According to the rules for Conditions (PHB, 290-292), grappled means the target's speed is 0, and in the Combat section (PHB, 195) indicates that conditions exist to end or break the grapple, but nothing about damaging a grappled creature. Rules also allow the grappler to move the grappled creature as part of the grappler's movement, but the grappler's speed is halved.

Furthermore, restrained characters have a speed of 0 and disadvantage on any attack rolls or Dexterity saves.  Anyone attacking a restrained target gains advantage on the attack roll, be it melee, missile or magic.

Reading the information about its attack originally, it sounded like once the octopus had hold of a creature, it could do nothing except drag its victim to a watery doom. There was neither beak nor bite attack listed. The tentacle attack could not target characters during a grapple. Releasing a creature from a grapple takes no action (again from the Combat rules) so the octopus could release its prey and attack again every round, but this seemed an awful lot of work for a meal.

The players managed to free the trapped character before that happened, and drove the creature away (it still had hit points left - don't worry). However, with the advantage or rereading the rules later, the text seems to say that while the octopus cannot attack a different target while grappling, it can attack the grappled character each successive round but now with advantage!

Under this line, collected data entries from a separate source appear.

Predictions of a model fitted to DFT for possibly hypothetical materials:

Within ML-r²SCAN, InAlP2(001) with a MoRh3 overlayer is found to have an interfacial energy σ of 0.08 J/m2.

CdS7Sn4SrTl2 (space group P2/m, no. 10) was studied in ML-r2SCAN+rVV10, where its hole eff. mass equals 0.272 m_0.

Within ML-HSE, AgCu4F8 (space group Pnma) is found to have an estimated band gap of 0.00 eV.

Zn migration by the interstitial mechanism in ZnAl2Te4 (space group I-4) (charge: 1, path: the easiest) was studied in ML-HSE06 on a learned potential's paths, where its activation energy for migration equals 0.76 eV.

SmRuSn (space group Pnma) was studied in ML-r²SCAN, where its ΔEf equals -0.57 eV per atom.

Within ML-r2SCAN+rVV10 with HSE06 band edges, a tin vacancy (V(Sn)) in Ag2CdSSnTe3 (space group Cm, no. 8) (in the growth regime where the defect forms most readily) (remark: further charges may be stable) is found to have a formation energy with the Fermi level at midgap of 2.12 eV.

Within ML-r²SCAN, amorphous Sb58Al42 oxide (remark: a learned potential made the glass) is found to have an estimated Eg including tail states of 2.73 eV.

AlHg2O5Rh (space group Cmc21, no. 36) was studied in ML-r²SCAN, where its static k value equals 16.7.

ML estimates for real and hypothetical materials.

Task: estimate the ML-HSE06 + SOC result for the In₀.₃₁₂₅Al₀.₆₈₇₅As₀.₆₈₇₅Sb₀.₃₁₂₅–In₀.₁₈₇₅Al₀.₈₁₂₅As₀.₆₈₇₅Sb₀.₃₁₂₅ heterointerface grown on GaP(001).
Answer: estimated band gap Eg of the second layer 0.86 eV

Task: estimate the ML-HSE06 + SOC result for the InAs₁₋ₓPₓ (x = 0.25)–gallium antimonide heterointerface grown on GaAs₀.₇₅Sb₀.₂₅(001).
Answer: estimated band gap Eg of the second layer 0.606 eV

Task: estimate the ML-HSE06 + SOC result for the germanium–Si₁₋ₓGeₓ (x = 0.5) heterointerface grown on In₀.₁₈₇₅Al₀.₈₁₂₅As(001).
Answer: estimated band gap Eg of the second layer 0.65 eV

Q: What does ML-HSE06 + SOC give for the Al₀.₃₁₂₅Ga₀.₆₈₇₅As₀.₀₆₂₅Sb₀.₉₃₇₅–InAs₁₋ₓPₓ (x = 0.9375) heterointerface grown on InP(001)?
A: The estimated band gap Eg of the second layer is 1.30 eV.

Q: What does ML-HSE06 + SOC give for the Si₁₋ₓGeₓ (x = 0.625)–germanium heterointerface grown on Si₀.₅Ge₀.₅(110)?
A: The estimated band gap Eg of the second layer is 0.560 eV.

Task: estimate the ML-HSE06 + SOC result for the InₓAl₁₋ₓAs (x = 0.5625)–In₀.₄₃₇₅Ga₀.₅₆₂₅As₀.₅₆₂₅P₀.₄₃₇₅ heterointerface grown on GaAs(110).
Answer: estimated band gap Eg of the second layer 1.32 eV

Task: estimate the ML-HSE06 + SOC result for the ZnₓCd₁₋ₓSe (x = 0.4375)–AlAs₁₋ₓSbₓ (x = 0.8125) heterointerface grown on InP(001).
Answer: estimated band gap Eg of the second layer 1.25 eV

Q: What does ML-HSE06 + SOC give for the InAs₁₋ₓPₓ (x = 0.9375)–AlₓGa₁₋ₓSb (x = 0.6875) heterointerface grown on In₀.₇₅Al₀.₂₅As(001)?
A: The estimated band gap Eg of the second layer is 1.15 eV.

Learned estimates of DFT results (not first-principles results).

Crystal	Theory	Remark	Threshold voltage shift [V]
a-SiO2/a-HfO2 (oxide layer: 75% Na + 25% Tb)	ML-r2SCAN meta-GGA	a learned potential made the glass; this method failed a lab check; the HfO2 is largely crystalline	-1.353
a-SiO2/a-HfO2 (oxide layer: 75% Ag + 25% Mo)	ML-r2SCAN meta-GGA	a learned potential made the glass; this method failed a lab check; the HfO2 is largely crystalline	-0.859
a-SiO2/a-HfO2 (oxide layer: 50% Mg + 50% Ra)	ML-r2SCAN meta-GGA	a learned potential made the glass; this method failed a lab check; the HfO2 is largely crystalline	-0.795
a-SiO2/a-HfO2 (oxide layer: 50% Ac + 50% Ti)	ML-r2SCAN meta-GGA	a learned potential made the glass; this method failed a lab check; the HfO2 is largely crystalline	-0.376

Approximate values from a learned model (not calculations).

## P42/mnm TaO2(110) on P63/mcm Zr5Al3C(0001)
ML-r2SCAN+rVV10 results
remark: this method failed a lab check
ideal work of separation: 2.51 J m⁻²

## R-3m As(0001) on P-3m1 La2O3(0001)
ML-r2SCAN+rVV10 results
remark: this method failed a lab check
ideal work of separation: 0.38 J m⁻²

## film of iridium oxide (101) on silica(001) [P41212]
ML-r2SCAN+rVV10 results
remark: this method failed a lab check
ideal work of separation: 2.63 J m⁻²

## film of potassium(110) on hexagonal boron nitride (0001)
ML-r2SCAN+rVV10 results
remark: this method failed a lab check
ideal work of separation: 0.16 J m⁻²

## Pm-3m NiAl(110) on Cmc21 Al4CO4(010)
ML-r2SCAN+rVV10 results
remark: this method failed a lab check
ideal work of separation: 1.05 J m⁻²

## film of copper disulfide (100) on Y2BiO2(101)
ML-r2SCAN+rVV10 results
remark: this method failed a lab check
ideal work of separation: 1.37 J m⁻²

## film of Nb3Pt(100) on bismuth ferrite (11-20)
ML-r2SCAN+rVV10 results
remark: this method failed a lab check
ideal work of separation: 3.86 J m⁻²

## film of titanium disilicide (001) [Fddd] on trigonal lanthanum oxide (0001)
ML-r2SCAN+rVV10 results
remark: this method failed a lab check
ideal work of separation: 1.40 J m⁻²

## I-42d MgGeP2(001) on P6222 NbSi2(0001)
ML-r2SCAN+rVV10 results
remark: this method failed a lab check
ideal work of separation: 2.33 J m⁻²

## F-43m InSb(110) on Pmc21 InGaN2(010) [wurtzite (10-10)], fit 2
ML-r2SCAN+rVV10 results
remark: this method failed a lab check
ideal work of separation: 1.29 J m⁻²

## film of trititanium aluminide (20-21) on hexagonal cadmium selenide (10-10)
ML-r2SCAN+rVV10 results
remark: this method failed a lab check
ideal work of separation: 1.92 J m⁻²

## Pnma Nb2C(100) on Fm-3m NbN(100)
ML-r2SCAN+rVV10 results
remark: this method failed a lab check
ideal work of separation: 3.58 J m⁻²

# Properties predicted by machine learning (not first-principles results)

formula; space group; system; theory; remark; result
interface between AgZn and GaN (10-10); -; -; ML-DFT (r2SCAN); -; interface energy 1.4 J/m²
Au9Si2O8(NO3); P1; -; ML-DFT (r2SCAN); -; formation energy -0.7 eV/atom
Mo3NbC3; Pm-3m; (310) surface plane; ML-DFT (r2SCAN); -; surface energy 2.2 J/m2
Ba (110) deposited on CaCO3 (10−14) (calcite structure); -; -; ML-r²SCAN+rVV10 with HSE06 band edges; -; electron barrier 1.5 eV
β-Al1.25In0.5Ga0.25O3/β-Ga2O3 heterostructure, strained to β-Al0.5Ga1.5O3 (−201); -; -; an ML model of a dielectric-dependent hybrid+SOC; this method failed a lab check; electron barrier from the first layer into the second -0.6 eV
TaTiSrKO6; C2; -; ML-r²SCAN+rVV10; -; mean electron effective mass 0.6 m_e
amorphous Hf39Zr33Si28 oxide; -; -; ML-r²SCAN+rVV10; a learned potential made the glass; formation energy -3.5 eV/atom
SnHfC4O10; C2/m; chlorine dopant on an oxygen site, optimal growth conditions for forming the defect; ML-r²SCAN with HSE06 band edges; further charges may be stable; formation energy with Fermi level in mid gap 2.0 eV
Pnma SrH2(001) on Fddd Ag2SeO4(011) by ML-r²SCAN+rVV10 with HSE06 band edges => E_v(SrH2) - E_v(Ag2SeO4) 0.49 eV
Mo(110)/Y2Si2O7(110) stack by ML-r²SCAN+rVV10 (remark: this method failed a lab check) => work of separation 1.32 J m-2
amorphous Sb38As8Se54 by ML-DFT-r2SCAN (remark: a learned potential made the glass) => low-frequency dielectric constant 26.4
Ge1 O4 Pu1 (space group I41/amd) by ML-r²SCAN+U => hole effective mass 6.3 m0
amorphous Ni96H4 at 2.406 g/cm³ by ML-r²SCAN+rVV10 (remark: a learned potential made the glass) => E-modulus 163 GPa
Gd2 Te5 (space group Cc) by ML-r²SCAN+rVV10 => electron effective mass m* 0.29 m0
Ge3N4 (germanium nitride) (space group P-43m) by ML-r²SCAN+rVV10, averaged at 300 K => mean hole effective mass m_h* 1.40 m0
P6/mmm TaB2(10-11) on R-3m RbHoO2(0001) by ML-r²SCAN+rVV10 (remark: this method failed a lab check) => work of separation 0.42 J m-2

So fair warning, expect to run into octopi again!

2) Drive-by-halflings

So the penultimate fight of the night involved the players fighting canvas-covered clockworks through a doorway, everyone perched on narrow walkways adjacent to pungent canals of sewage.

While you can make ranged attacks into or through combat, our halfling cleric grew bored at the back or the line and asked to use halfling nimbleness to dart forward and attack with a spell. The ability reads:
Halfling Nimbleness. You can move through the space of any creature that is of a size larger than yours.
I decided quickly that this would work, since an extra attack from the party could help move the combat along, as it was plodding along slowly thanks to the terrain. (I hadn't planned on the party to bang on a secret door like a gong, warning their enemies so they'd be bunched up at the door.) The rules (PHB, 90) definitively allow players to break up their move, travelling before AND after their action if they haven't moved their full Speed yet.

Next round, the frontmost character needed healing, so I figured the cleric would cast healing word across the tunnel and be happy with that. Instead, the player suggested diving through the melee again and using cure wounds this round.

This action, while nigh indistinguishable from the previous action, felt to me to be an incredibly powerful ability: a cleric stays behind the lines and darts into combat with full healing at no risk to themselves. After brief discussion, I allowed the action to continue as the player described. After further research...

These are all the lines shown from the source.